52.217-8 Option to Extend Services (NOV 1999) The Government may require continued performance of any services within the limits and at the rates specified in the contract. These rates may be adjusted only as a result of revisions to prevailing labor rates provided by the Secretary of Labor. The option provision may be exercised more than once, but the total extension of performance hereunder shall not exceed 6 months. The Contracting Officer may exercise the option by written notice to the Contractor within 1 day….
When the Government did not have the funds to exercise the first full option year, it exercised FAR 52.217-8 three times for a total of six months, as funds became available. Glasgow contended that 52.217-8 could only be used after all options in the CLINs had been exercised, and “could not be used to create month-to-month option periods.” The contractor stated that it was only appropriate to invoke this clause “when there is a follow-on contract and the government needs to bridge performance between the incumbent and the new contract.”

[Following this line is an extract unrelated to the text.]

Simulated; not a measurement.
{"formula": "CuInS2", "space_group": "I-42d", "property": "relaxed structure and formation energy", "method": {"name": "r²SCAN", "program": "dft", "known_error": "On compounds other than oxides and halides in our tests, it missed measured formation enthalpies by 0.06 eV per atom and volumes by 1.6% on average. Its competing phases and elements may have used one too. Put on one zero, their energies agreed within 0.13 meV per atom in nine of ten, but about one magnetic run in fifty ended in another state."}, "notes": ["A learned potential took the relaxation's first steps, and DFT finished it. No distortion of lower symmetry was looked for, except any that an order of spins or orbitals brings, so the crystal may be unstable against one.", "The hull is built from a list of measured and predicted phases of these elements, in the same method. Most of those were relaxed by a learned potential and then loosely by DFT, which in a few left the potential's cell as it was.", "In our tests the cohesive energies of 22 transition metals missed by 0.4 eV per atom on average, and a compound carries its elements' errors in proportion.", "The formation energy is relative to fcc Cu, tetragonal In and orthorhombic S₈.", "r²SCAN puts Cu's and Ag's filled d levels too high, so such a compound's gap is typically 0.6 to 1.1 eV too narrow, and can close."], "caution": "Some of these results are doubtful; see the notes after them.", "structure": {"cell": {"a": 5.522, "c": 11.131}, "sites": [["Cu", "4a", 0, 0, 0], ["In", "4b", 0, 0, 0.5], ["S", "8d", 0.2217, 0.25, 0.125]], "relaxed_in": "r²SCAN", "before_relaxation": {"source": "a measured one from the Crystallography Open Database", "space_group": "I-42d", "cell": {"a": 5.523, "c": 11.12}, "sites": [["Cu", "4a", 0, 0, 0], ["In", "4b", 0, 0, 0.5], ["S", "8d", 0.214, 0.25, 0.125]]}}, "values": {"formation_energy_eV_per_atom": -0.64, "energy_above_hull_meV_per_atom": 0, "cohesive_energy_eV_per_atom": 3.69, "band_gap_eV": 0.36, "gap_is_direct": true, "least_direct_gap_eV": 0.36, "density_g_per_cm3": 4.75, "volume_Å3_per_atom": 21.21, "magnetic_order": "none", "dimensions_of_bonding": 3, "is_polar": false, "nearest_neighbours_Å": {"Cu–S": 2.31, "In–S": 2.49}, "neighbours": {"Cu": "4 S at 2.31 Å [CuS₄ tetrahedron]", "In": "4 S at 2.49 Å [InS₄ tetrahedron]", "S": "2 Cu at 2.31 Å and 2 In at 2.49 Å"}, "shortest_distances_of_other_pairs_Å": {"Cu–In": 3.9, "Cu–Cu": 3.92, "In–In": 3.92}, "lowest_mixture_of_other_formulas": [{"formula": "CuIn5S8", "space_group": "F-43m", "share_of_atoms": 0.5, "formation_energy_eV_per_atom": -0.738, "structure_is_from": "the Materials Project"}, {"formula": "Cu2InS3", "space_group": "Fdd2", "share_of_atoms": 0.429, "formation_energy_eV_per_atom": -0.535, "structure_is_from": "Alexandria"}, {"formula": "Cu", "share_of_atoms": 0.071}], "energy_above_that_mixture_meV_per_atom": -42}, "measured": ["Measured at an unlisted temperature: a = 5.523 Å and c = 11.120 Å (Brandt et al., Solid State Communications, 1973; COD 9009929). The relaxed volume is 0.1% larger. In the measured cell, the relaxed fractional coordinates put every atom within 0.05 Å of its measured place.", "The measured enthalpy of formation is −0.574 ± 0.034 eV per atom, from 902 to 1,110 K, by Knudsen-cell mass spectrometry, taken here to be of the form with space group I-42d (Wiedemeier and Santandrea, Zeitschrift für Anorganische und Allgemeine Chemie, 1983). A value from equilibria is for the temperatures at which they were measured, unless it has been carried over to 298 K.", "The measured band gap is 1.55 eV, at 4.2 K, from free excitons' photoluminescence, on a single crystal, taken here to be of the form with space group I-42d (Mudryi et al., Journal of Luminescence, 2017).", "The measured binding energy of the exciton is 0.0197 eV, at 4.2 K, by photoluminescence, on a single crystal (Mudryi et al., Journal of Luminescence, 2017).", "The measured electron mass is 0.16 mₑ (quoted by Mudryi et al., Journal of Luminescence, 2017).", "The measured bulk modulus is 75 GPa, at room temperature (quoted by Elalfy et al., Materials, 2019).", "The measured Debye temperature is 273 K, from the low-temperature heat capacity (Bachmann et al., Journal of Electronic Materials, 1977).", "The measured highest infrared-active phonon that isn't an LO mode is 328 cm⁻¹, by infrared spectroscopy (quoted by Syrbu et al., Fizika i Tekhnika Poluprovodnikov, 1997).", "A measured enthalpy of formation is usually for about 298 K, and from the elements in their standard states. It includes zero-point motion and the heat that the compound and its elements take up from 0 K, which a calculated formation energy leaves out.", "A measured gap includes the effects of vibrations and of spin–orbit coupling, which usually narrow it, and an optical one is lower again by the exciton's binding. Where the gap is indirect, a value that isn't said to be direct or indirect may be the lowest direct gap.", "Measured: band gap 1.5 eV (tetragonal, direct).", "Measured: band gap 1.43 eV (chalcopyrite).", "Measured: band gap 1.53 eV (chalcopyrite, 300 K).", "Measured: band gap 1.5 eV (chalcopyrite).", "Measured: band gap 1.53 eV (chalcopyrite).", "Measured: density 4.75 g/cm³ (chalcopyrite).", "Measured: density 4.74 g/cm³ (chalcopyrite, 298 K).", "Measured: formation enthalpy -221.7 kJ/mol.", "Measured: formation enthalpy -222 kJ/mol (give or take 0.034, from 902 to 1,110 K, by Knudsen-cell mass spectrometry).", "Measured: volume 21.22 Å³/atom (diffraction).", "Measured: volume 21.04 Å³/atom (diffraction)."], "notes_on_the_results": {"notes": ["With a gap as narrow as this crystal's, r²SCAN can put the wrong valley lowest, as it does in Ge.", "Through its 4 S, Cu shares corners with 4 Cu (Cu–S–Cu 116°) and 8 In. Through its 4 S, In shares corners with 8 Cu and 4 In (In–S–In 104°).", "Another structure of this formula, one built by analogy with a form of AgInS₂, in space group Pna2_1, lies 5 meV per atom above the crystal, which counts as a tie, and has nearly the same volume.", "The relaxed crystal is itself among the listed phases, one from the Materials Project, and the Materials Project or the COD lists a sample in its space group.", "No moments survive from a start with parallel spins.", "The band gap is direct, at Γ."]}, "run_times": {"relaxation_and_ground_state": ["r²SCAN single point, 5 runs (8 atoms): from 5 s (75 k-points, light settings) to 11 s (256 k-points) on 4 vCPUs (AMD EPYC), summing to 42 s.", "r²SCAN relaxation (8 atoms, 147 k-points, 5 steps): 15 s on 4 vCPUs (AMD EPYC).", "r²SCAN single point with band energies, 2 runs (8 atoms, 147 k-points): 6 s (bands at 3 k-points) and 14 s (bands at 90 k-points) on 4 vCPUs (AMD EPYC).", "Together these used 5.1 vCPU-minutes."]}}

The Board rejected Glasgow’s arguments, and held that the Government may essentially use FAR 52.217-8 whenever necessary. It pointed out that Federal Acquisition Regulation (“FAR”) 37.111, which discusses the use of this clause in service contracts, explains that it can be used whenever delays are due to circumstances beyond the control of the contracting office, such as bid protests and alleged mistakes in bid. Thus, the Board concluded that “post-option extensions are not the only circumstances for use of the FAR 52.217-8 clause, and are dispositive of this issue in the [Government’s] favor.”

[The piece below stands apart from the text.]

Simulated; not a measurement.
{"formula": "Sc2Ni3Ge", "space_group": "P6_3/mmc", "property": "relaxed structure and formation energy", "method": {"name": "r²SCAN", "program": "dft", "known_error": "On alloys and other crystals with few anions or none in our tests, it missed measured formation enthalpies by 0.05 eV per atom and volumes by 1.5% on average. Its competing phases and elements may have used any of our builds. Put on one zero, their energies agreed within 0.13 meV per atom in nine of ten, but about one magnetic run in fifty ended in another state."}, "notes": ["A learned potential took the relaxation's first steps, and DFT finished it. No distortion of lower symmetry was looked for, except any that an order of spins or orbitals brings, so the crystal may be unstable against one.", "The hull is built from a list of measured and predicted phases of these elements, in the same method. Most of those were relaxed by a learned potential and then loosely by DFT, which in a few left the potential's cell as it was.", "In our tests the cohesive energies of 22 transition metals missed by 0.4 eV per atom on average, and a compound carries its elements' errors in proportion.", "The states at the Fermi level are averaged over about 0.1 eV.", "The formation energy is relative to hcp Sc (ferromagnetic in r²SCAN, unlike the real metal; the moments lower that metal by about 40 meV per Sc atom), ferromagnetic fcc Ni and diamond Ge.", "Our list of phases has no other structure of this formula, so none was compared."], "values": {"formation_energy_eV_per_atom": -0.66, "energy_above_hull_meV_per_atom": 9, "cohesive_energy_eV_per_atom": 4.98, "band_gap_eV": 0.0, "states_at_fermi_level_per_eV_per_atom": 0.46, "unenhanced_sommerfeld_coefficient_mJ_per_K2_per_mol_of_atoms": 1.09, "density_g_per_cm3": 6.68, "volume_Å3_per_atom": 14.03, "magnetic_order": "none", "dimensions_of_bonding": 3, "is_polar": false, "nearest_neighbours_Å": {"Ni–Ge": 2.44, "Ni–Ni": 2.44, "Sc–Ni": 2.8}, "neighbours": {"Sc": "9 Ni (3 at 2.80 and 6 at 2.90 Å), 3 Ge at 2.92 Å and 4 Sc (1 at 2.95 and 3 at 3.03 Å)", "Ni": "4 Ni (2 at 2.44 and 2 at 2.55 Å), 2 Ge at 2.44 Å and 6 Sc (2 at 2.80 and 4 at 2.90 Å) [icosahedron]", "Ge": "6 Ni at 2.44 Å and 6 Sc at 2.92 Å [icosahedron]"}, "shortest_distances_of_other_pairs_Å": {"Ge–Ge": 3.9}, "lowest_mixture_of_other_formulas": [{"formula": "ScNi2", "space_group": "Fd-3m", "share_of_atoms": 0.5, "formation_energy_eV_per_atom": -0.488, "structure_is_from": "the Materials Project"}, {"formula": "ScNiGe", "space_group": "Pnma", "share_of_atoms": 0.5, "formation_energy_eV_per_atom": -0.849, "structure_is_from": "the Materials Project"}], "energy_above_that_mixture_meV_per_atom": 9}, "structure": {"cell": {"a": 4.992, "c": 7.799}, "sites": [["Sc", "4f", "1/3", "2/3", 0.0607], ["Ni", "6h", 0.8298, 0.6596, 0.25], ["Ge", "2a", 0, 0, 0]], "relaxed_in": "r²SCAN", "before_relaxation": {"source": "a calculated one from the Alexandria database", "space_group": "P6_3/mmc", "cell": {"a": 5.035, "c": 7.875}, "sites": [["Sc", "4f", "1/3", "2/3", 0.0598], ["Ni", "6h", 0.8294, 0.6588, 0.25], ["Ge", "2a", 0, 0, 0]]}}, "notes_on_the_results": {"notes": ["The relaxed crystal is itself among the listed phases, one from Alexandria.", "No lower state came from starting with parallel or opposed spins."]}, "run_times": {"relaxation_and_ground_state": ["The learned potential PET-OMat, first guess at the structure, which DFT may not use (12 atoms): 11 s on 4 vCPUs (AMD EPYC).", "r²SCAN single point, 10 runs (12 atoms): from 8 s (240 k-points, light settings) to 39 s (245 k-points, spin-polarised, light settings) on 4 vCPUs (AMD EPYC), summing to 2.8 min.", "r²SCAN single point, 2 runs (24 atoms, 120 k-points, spin-polarised, light settings): 26 s each on 16 vCPUs (AMD EPYC).", "r²SCAN relaxation (12 atoms, 320 k-points, 6 steps): 9 s on 16 vCPUs (AMD EPYC).", "r²SCAN single point with band energies (12 atoms, 320 k-points, bands at 129 k-points): 10 s on 16 vCPUs (AMD EPYC).", "Together these used 31 vCPU-minutes."]}}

TAKEAWAYS: (1) The Government has a unilateral right to exercise, or not to exercise options in a contract—the contractor may not demand the exercise of options or refuse to perform them, if properly exercised. Almost all options grant the government a unilateral right to exercise (or not exercise) the option. Read your contract carefully. (2) The Government may use the Option to Extend Services clause (FAR 52.217-8) whenever delays are due to circumstances beyond the control of the contracting office. This could include (but isn’t necessarily limited to) bid protests, alleged mistakes in bid, or delays in receipt of funding, as occurred in Glasgow. (3) A preliminary notice of intent to exercise given by the agency does not commit the Government to exercise the option. The contractor must receive the written notice of option exercise as stated in the option exercise clause, including within the time limit stated therein. (4) If the government fails to follow the option exercise clause exactly (giving both timely preliminary notice and timely final option exercise), the contractor has two possible responses: a) refuse to perform the option, since it was not exercised in accordance with the contract or b) agree to perform the contract, but treat the improper exercise as a constructive change, and seek an equitable adjustment for any additional costs that the contractor has incurred or expects to incur during the option year performance.